According to the guide to regular expressions in cargs, which header file contains the predefined patterns?

PAGE EXCERPT ▸
*** Block opens ***
Skip to content

Regular Expressions

cargs offers powerful regular expression support via PCRE2 (Perl Compatible Regular Expressions) to validate user inputs with sophisticated pattern matching.

Overview

This guide covers advanced usage of regular expressions in cargs:

  • Using predefined patterns
  • Creating custom patterns
  • Pattern syntax and techniques
  • Best practices for regex validation

For a complete list of predefined patterns, see the Regular Expressions API Reference.

Using Predefined Patterns

cargs provides a wide range of predefined patterns in cargs/regex.h that cover common validation scenarios.

#include "cargs/regex.h"

CARGS_OPTIONS(
    options,
    HELP_OPTION(FLAGS(FLAG_EXIT)),

    // Email validation
    OPTION_STRING('e', "email", HELP("Email address"),
                REGEX(CARGS_RE_EMAIL)),

    // IP address validation
    OPTION_STRING('i', "ip", HELP("IP address"),
                REGEX(CARGS_RE_IPV4)),

    // URL validation
    OPTION_STRING('u', "url", HELP("URL"),
                REGEX(CARGS_RE_URL))
*** Block closes ***
INFORMATION PROVIDED ▸
*** Block opens ***
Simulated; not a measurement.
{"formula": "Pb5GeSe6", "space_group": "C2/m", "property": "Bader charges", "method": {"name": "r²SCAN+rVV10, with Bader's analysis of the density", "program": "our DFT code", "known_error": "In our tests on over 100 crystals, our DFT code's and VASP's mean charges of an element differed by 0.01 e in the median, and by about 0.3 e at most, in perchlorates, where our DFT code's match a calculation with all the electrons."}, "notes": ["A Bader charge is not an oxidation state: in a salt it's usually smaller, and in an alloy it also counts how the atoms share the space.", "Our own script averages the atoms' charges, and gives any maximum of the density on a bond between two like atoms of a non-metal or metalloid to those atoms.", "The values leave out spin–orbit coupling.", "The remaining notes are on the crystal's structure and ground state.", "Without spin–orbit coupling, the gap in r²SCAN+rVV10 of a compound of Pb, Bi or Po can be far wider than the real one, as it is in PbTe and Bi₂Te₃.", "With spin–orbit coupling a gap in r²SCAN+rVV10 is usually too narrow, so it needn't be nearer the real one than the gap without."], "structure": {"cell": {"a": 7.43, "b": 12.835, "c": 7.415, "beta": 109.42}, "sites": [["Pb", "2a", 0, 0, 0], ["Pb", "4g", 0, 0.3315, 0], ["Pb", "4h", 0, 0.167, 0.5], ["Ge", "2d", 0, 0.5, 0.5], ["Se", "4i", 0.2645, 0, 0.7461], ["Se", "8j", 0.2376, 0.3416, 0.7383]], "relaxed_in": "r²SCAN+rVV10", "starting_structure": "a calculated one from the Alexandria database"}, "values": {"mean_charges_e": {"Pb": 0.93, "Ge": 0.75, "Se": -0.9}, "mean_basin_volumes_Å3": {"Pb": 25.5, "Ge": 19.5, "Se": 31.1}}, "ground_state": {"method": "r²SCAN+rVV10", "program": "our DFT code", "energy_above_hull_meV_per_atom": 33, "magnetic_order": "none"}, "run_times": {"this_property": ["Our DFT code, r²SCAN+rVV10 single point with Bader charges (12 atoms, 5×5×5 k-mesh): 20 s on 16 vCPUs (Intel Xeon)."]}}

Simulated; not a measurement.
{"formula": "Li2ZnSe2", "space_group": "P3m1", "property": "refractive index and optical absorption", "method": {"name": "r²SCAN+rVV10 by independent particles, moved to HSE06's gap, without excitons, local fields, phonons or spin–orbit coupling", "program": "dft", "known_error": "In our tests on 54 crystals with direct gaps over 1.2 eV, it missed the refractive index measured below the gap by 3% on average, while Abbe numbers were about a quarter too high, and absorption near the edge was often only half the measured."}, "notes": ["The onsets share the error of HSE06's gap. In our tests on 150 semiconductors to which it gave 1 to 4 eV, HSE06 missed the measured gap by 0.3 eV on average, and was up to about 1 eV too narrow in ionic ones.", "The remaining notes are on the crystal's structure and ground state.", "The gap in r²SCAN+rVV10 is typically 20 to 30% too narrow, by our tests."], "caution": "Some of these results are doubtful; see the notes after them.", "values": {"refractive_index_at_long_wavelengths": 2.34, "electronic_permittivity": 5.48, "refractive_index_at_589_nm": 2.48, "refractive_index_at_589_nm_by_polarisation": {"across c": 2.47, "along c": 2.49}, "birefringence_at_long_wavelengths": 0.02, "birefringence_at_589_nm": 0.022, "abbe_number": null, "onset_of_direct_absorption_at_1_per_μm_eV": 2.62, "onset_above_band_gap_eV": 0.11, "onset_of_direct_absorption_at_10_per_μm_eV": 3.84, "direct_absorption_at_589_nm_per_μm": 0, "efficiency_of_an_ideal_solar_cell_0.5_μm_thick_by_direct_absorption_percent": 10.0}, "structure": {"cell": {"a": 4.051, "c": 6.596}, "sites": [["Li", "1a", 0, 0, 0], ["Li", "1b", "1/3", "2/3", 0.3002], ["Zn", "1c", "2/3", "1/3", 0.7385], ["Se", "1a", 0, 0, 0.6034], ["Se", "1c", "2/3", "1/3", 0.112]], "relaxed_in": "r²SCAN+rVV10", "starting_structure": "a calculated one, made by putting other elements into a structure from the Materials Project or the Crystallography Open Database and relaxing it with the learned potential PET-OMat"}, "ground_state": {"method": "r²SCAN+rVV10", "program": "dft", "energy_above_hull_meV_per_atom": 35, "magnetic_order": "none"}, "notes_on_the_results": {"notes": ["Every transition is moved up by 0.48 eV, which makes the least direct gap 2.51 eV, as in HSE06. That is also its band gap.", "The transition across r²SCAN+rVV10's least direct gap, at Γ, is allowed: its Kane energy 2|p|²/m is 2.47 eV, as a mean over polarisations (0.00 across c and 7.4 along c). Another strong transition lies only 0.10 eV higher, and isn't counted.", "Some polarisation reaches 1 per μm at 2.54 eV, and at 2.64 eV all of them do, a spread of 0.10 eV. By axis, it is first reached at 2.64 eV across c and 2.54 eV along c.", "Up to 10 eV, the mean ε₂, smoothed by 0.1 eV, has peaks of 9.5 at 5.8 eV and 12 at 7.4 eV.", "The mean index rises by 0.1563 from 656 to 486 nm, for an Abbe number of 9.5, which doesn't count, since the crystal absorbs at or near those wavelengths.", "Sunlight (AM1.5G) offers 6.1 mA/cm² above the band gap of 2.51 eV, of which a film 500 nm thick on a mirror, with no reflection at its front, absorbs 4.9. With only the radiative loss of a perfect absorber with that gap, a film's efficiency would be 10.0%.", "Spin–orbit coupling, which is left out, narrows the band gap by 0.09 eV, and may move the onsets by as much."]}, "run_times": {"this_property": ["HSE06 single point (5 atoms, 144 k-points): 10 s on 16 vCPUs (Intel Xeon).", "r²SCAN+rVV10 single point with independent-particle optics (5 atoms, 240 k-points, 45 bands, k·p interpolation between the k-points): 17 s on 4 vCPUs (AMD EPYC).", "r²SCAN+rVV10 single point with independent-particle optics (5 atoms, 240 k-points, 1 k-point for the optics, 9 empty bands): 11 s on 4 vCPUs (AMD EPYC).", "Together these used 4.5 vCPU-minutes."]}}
*** Block closes ***
*** Block opens ***
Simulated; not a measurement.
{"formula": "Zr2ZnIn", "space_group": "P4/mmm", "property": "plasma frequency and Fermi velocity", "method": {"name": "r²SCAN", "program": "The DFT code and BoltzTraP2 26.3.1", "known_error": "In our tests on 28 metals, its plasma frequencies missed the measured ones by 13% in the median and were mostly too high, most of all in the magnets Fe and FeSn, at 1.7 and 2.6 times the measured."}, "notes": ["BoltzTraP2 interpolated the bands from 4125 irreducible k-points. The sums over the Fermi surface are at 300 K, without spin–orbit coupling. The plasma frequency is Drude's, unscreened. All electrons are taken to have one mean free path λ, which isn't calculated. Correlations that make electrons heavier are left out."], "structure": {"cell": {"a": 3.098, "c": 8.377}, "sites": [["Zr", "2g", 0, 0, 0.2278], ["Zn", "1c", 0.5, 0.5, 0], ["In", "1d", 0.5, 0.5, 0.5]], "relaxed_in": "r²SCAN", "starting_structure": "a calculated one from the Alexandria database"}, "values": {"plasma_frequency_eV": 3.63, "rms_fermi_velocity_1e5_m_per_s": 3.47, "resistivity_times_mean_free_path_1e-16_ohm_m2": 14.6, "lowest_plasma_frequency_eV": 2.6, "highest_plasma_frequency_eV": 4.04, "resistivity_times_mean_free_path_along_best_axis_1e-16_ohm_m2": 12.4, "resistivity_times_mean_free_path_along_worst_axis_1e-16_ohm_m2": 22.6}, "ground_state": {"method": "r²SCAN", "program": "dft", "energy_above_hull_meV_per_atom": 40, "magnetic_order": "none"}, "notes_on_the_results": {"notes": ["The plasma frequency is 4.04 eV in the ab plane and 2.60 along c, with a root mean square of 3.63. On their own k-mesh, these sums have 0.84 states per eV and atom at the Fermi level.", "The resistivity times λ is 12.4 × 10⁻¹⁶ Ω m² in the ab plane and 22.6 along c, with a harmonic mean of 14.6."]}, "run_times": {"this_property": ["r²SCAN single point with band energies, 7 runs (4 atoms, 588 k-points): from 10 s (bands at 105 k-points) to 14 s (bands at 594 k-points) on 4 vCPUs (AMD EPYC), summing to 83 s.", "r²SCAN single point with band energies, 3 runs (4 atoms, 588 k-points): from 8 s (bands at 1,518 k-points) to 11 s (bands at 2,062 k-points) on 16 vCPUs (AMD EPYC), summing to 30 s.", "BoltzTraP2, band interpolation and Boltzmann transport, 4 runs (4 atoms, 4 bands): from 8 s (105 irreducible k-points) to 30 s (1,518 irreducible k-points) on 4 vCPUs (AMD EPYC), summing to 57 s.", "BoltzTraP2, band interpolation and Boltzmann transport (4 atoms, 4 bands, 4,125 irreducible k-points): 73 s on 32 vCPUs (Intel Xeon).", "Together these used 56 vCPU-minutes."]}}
*** Block closes ***
*** Block opens ***
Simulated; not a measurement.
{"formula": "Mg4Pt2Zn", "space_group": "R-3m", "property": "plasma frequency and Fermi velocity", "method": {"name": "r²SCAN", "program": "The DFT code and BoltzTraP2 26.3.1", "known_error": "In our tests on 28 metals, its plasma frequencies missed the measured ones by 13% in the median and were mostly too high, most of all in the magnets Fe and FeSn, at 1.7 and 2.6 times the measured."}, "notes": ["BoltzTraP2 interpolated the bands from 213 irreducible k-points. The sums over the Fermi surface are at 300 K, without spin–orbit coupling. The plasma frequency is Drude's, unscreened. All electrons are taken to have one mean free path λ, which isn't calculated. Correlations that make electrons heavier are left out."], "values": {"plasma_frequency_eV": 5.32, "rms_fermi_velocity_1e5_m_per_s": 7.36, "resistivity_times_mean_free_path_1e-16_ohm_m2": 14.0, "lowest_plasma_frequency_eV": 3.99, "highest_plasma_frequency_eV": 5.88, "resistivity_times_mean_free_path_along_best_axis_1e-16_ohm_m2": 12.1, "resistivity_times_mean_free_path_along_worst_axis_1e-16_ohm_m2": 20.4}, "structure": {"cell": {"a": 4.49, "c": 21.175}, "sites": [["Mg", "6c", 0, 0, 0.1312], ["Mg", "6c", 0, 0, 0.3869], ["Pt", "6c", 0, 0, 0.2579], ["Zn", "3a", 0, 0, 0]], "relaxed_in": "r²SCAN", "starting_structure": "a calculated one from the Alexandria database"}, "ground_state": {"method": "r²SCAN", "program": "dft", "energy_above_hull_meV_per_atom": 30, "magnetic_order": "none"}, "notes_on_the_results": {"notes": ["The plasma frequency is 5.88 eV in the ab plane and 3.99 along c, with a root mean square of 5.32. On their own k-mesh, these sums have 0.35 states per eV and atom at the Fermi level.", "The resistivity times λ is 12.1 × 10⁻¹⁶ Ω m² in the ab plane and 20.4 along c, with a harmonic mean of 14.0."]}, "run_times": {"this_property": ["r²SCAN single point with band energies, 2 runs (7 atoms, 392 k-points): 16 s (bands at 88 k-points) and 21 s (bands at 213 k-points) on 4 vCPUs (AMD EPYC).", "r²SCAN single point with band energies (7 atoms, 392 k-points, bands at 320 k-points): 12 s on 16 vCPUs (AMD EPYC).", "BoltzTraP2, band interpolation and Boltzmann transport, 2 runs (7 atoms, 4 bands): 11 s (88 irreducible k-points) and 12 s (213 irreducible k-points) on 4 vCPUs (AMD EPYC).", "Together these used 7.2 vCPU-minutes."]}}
*** Block closes ***
RESULT FOR THIS EXERCISE ▸
cargs/regex.h